• [Required action]: Return every line from the records below that has the word "imaginary".

• [Records for processing]:
BEGIN

First-principles data

Zn₂SnSiP₄ (I4̄) | DFT (LDA) (remark: doubtful: it includes the strain energy of another functional's geometry) | formation energy from the elements -0.24 eV per atom
GeSi11C2 (R3m), -2.4% uniaxial strain along [0001], other dimensions held | hybrid DFT (HSE06) | calculated band gap 0.00 eV
trichromium silicide (Fm3̄m) | DFT (LDA) (remark: doubtful) | lowest optical-branch frequency at the BZ center (negative for an imaginary mode) 171.6 cm-1
In2AlGaS4 (I-42m) | rMS-RPBEl | volume per atom 24.0 A^3/atom
CaLaNi₂Si₄ (Amm2) | DFT (r2SCAN) | lattice parameter a 4.010 angstrom | b 4.158 angstrom | unit-cell parameter c 16.69 angstrom | density ρ 4.880 g/cc | mean nearest-neighbour (NN) spacing 2.513 angstrom | smallest first-neighbour distance of silicon 2.288 angstrom
Cu₂AlBSe₄ (I4̄), -1.5% uniaxial deformation along [001] | PET-MAD-S 1.6 (machine-learned potential) | lowest optical-branch frequency at the BZ center (negative for an imaginary mode) 67.68 cm-1
Ti₂TaAl₅ (Pmm2) | rev-vdW-DF2 | calculated band gap 0.00 eV
In₃Al₂As₄Sb (Imm2) | DFT (PBEsol) | volume per atom 27.1 A^3/atom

Simulation summary

compound; symmetry; theory; atomic volume [Å³/atom]
rhombohedral Ba2V3(PF6)F18; R32; DFT-HSE06; 28.6
cubic ScVWO7; P213; r²SCAN+rVV10; 17.9
orthorhombic NbSeO4; Pnma; r²SCAN+rVV10; 14.1
FeInReO6; P-421m; DFT-r2SCAN; 11.4
tetragonal VCu2Zn; P4/nmm; DFT-r2SCAN; 12.6
Te2SO3; P21; r²SCAN+rVV10; 19.3
MnFe3O2(PO4)2; P21/c; r²SCAN+U; 11.3
orthorhombic MnCoAl; Cmcm; DFT-r2SCAN; 12.3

When TaMoSe4 (P2/m) (at 1.5 GPa) is calculated with rev-vdW-DF2, the volume is 20.4 Å³ per atom. When ordered Mg0.5Zn0.5O (#25) is calculated with PBEsol+U, the volume is 11.9 Å³ per atom. When ZrPtS4 (P2/m) (+0.75% biaxial strain in the (100) plane) is calculated with PET-OMAD-S+D3(BJ) (machine-learned potential), the volume is 18.5 Å³ per atom. We ran PBE+U on Ba1 O6 Sr2 V2 (#12) and found that its volume is 15.2 Å³ per atom. When S4 Sn1 V1 (#156) (-1.5% (0001) biaxial strain) is calculated with PET-OMat-S+D3(BJ) (machine-learned potential), the volume is 19.5 Å³ per atom. We ran PET-MAD-S 1.6 (machine-learned potential) on TiSe (P63/mmc) and found that its volume is 17.3 Å³ per atom. When it is measured, the volume is 17.06 Å³/atom (diffraction). We ran DFT-PBEsol on Pb7 Se6 Te1 (#12) and found that its volume is 29.1 Å³ per atom. When Mg1 O4 Sn1 Zn2 (#111) (+1.6% [001] uniaxial strain) is calculated with DFT-PBEsol, the volume is 13.5 Å³ per atom. When fluorite-type NiSi2 (+1.5% [001] uniaxial strain) is calculated with DFT-r2SCAN, the volume is 13.0 Å³ per atom. Measurements on unstrained NiSi2 (Fm-3m) find a volume of 13.17 Å³/atom (diffraction). When CuSn2 (Amm2) (at 1.5 GPa) is calculated with CHGNet 0.3.0 (machine-learned potential), the volume is 22.4 Å³ per atom. We ran SevenNet-0 (machine-learned potential) on Al1 Bi2 O6 Sc1 (#187) and found that its volume is 14.1 Å³ per atom. When zinc-blende TiC (#216) is calculated with GFN1-xTB (tight binding), the volume is 12.0 Å³ per atom. When TiC (Fm-3m) is measured, the volume is 10.13 Å³/atom (diffraction). We ran GFN1-xTB (tight binding) on Ge2 Si1 (#139) and found that its volume is 21.1 Å³ per atom. When C4 Mo3 Si2 Ti3 (#156) (-0.8% (0001) biaxial strain) is calculated with DFT-PBEsol, the volume is 11.6 Å³ per atom. When GeSiCSn (Pmm2) (at 4.5 GPa) is calculated with DFT-PBEsol, the volume is 17.1 Å³ per atom. When ordered CuSe0.25Te0.75 (#99) is calculated with PBE+D3(BJ), the volume is 20.3 Å³ per atom.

Q: What does r²SCAN give for Li3SbO4 (P-43n)?
A: The Poisson's ratio (Voigt–Reuss–Hill average) is 0.336, the aggregate compressional wave velocity VP is 4.903 km/s, the vt (polycrystal) is 2.438 km/s and the elastic Debye temperature θD is 366.4 K.

Q: What does GGA-PBEsol give for YAlF6 (Fm-3m)?
A: The Poisson's ratio (Voigt–Reuss–Hill average) is 0.308, the aggregate compressional wave velocity VP is 7.125 km/s, the vt (polycrystal) is 3.751 km/s and the elastic Debye temperature θD is 499.0 K.

Task: estimate the GGA-PBEsol result for Pd2In (Fd-3m).
Answer: Poisson's ratio (Voigt–Reuss–Hill average) 0.425, aggregate compressional wave velocity VP 3.963 km/s, vt (polycrystal) 1.431 km/s and elastic Debye temperature θD 187.3 K

Q: What does GGA-PBEsol give for LiNbF6 (Fm-3m)?
A: The Poisson's ratio (Voigt–Reuss–Hill average) is 0.276, the aggregate compressional wave velocity VP is 4.460 km/s, the vt (polycrystal) is 2.481 km/s and the elastic Debye temperature θD is 333.4 K.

END

• [Solved problem]:
trichromium silicide (Fm3̄m) | DFT (LDA) (remark: doubtful) | lowest optical-branch frequency at the BZ center (negative for an imaginary mode) 171.6 cm-1
Cu₂AlBSe₄ (I4̄), -1.5% uniaxial deformation along [001] | PET-MAD-S 1.6 (machine-learned potential) | lowest optical-branch frequency at the BZ center (negative for an imaginary mode) 67.68 cm-1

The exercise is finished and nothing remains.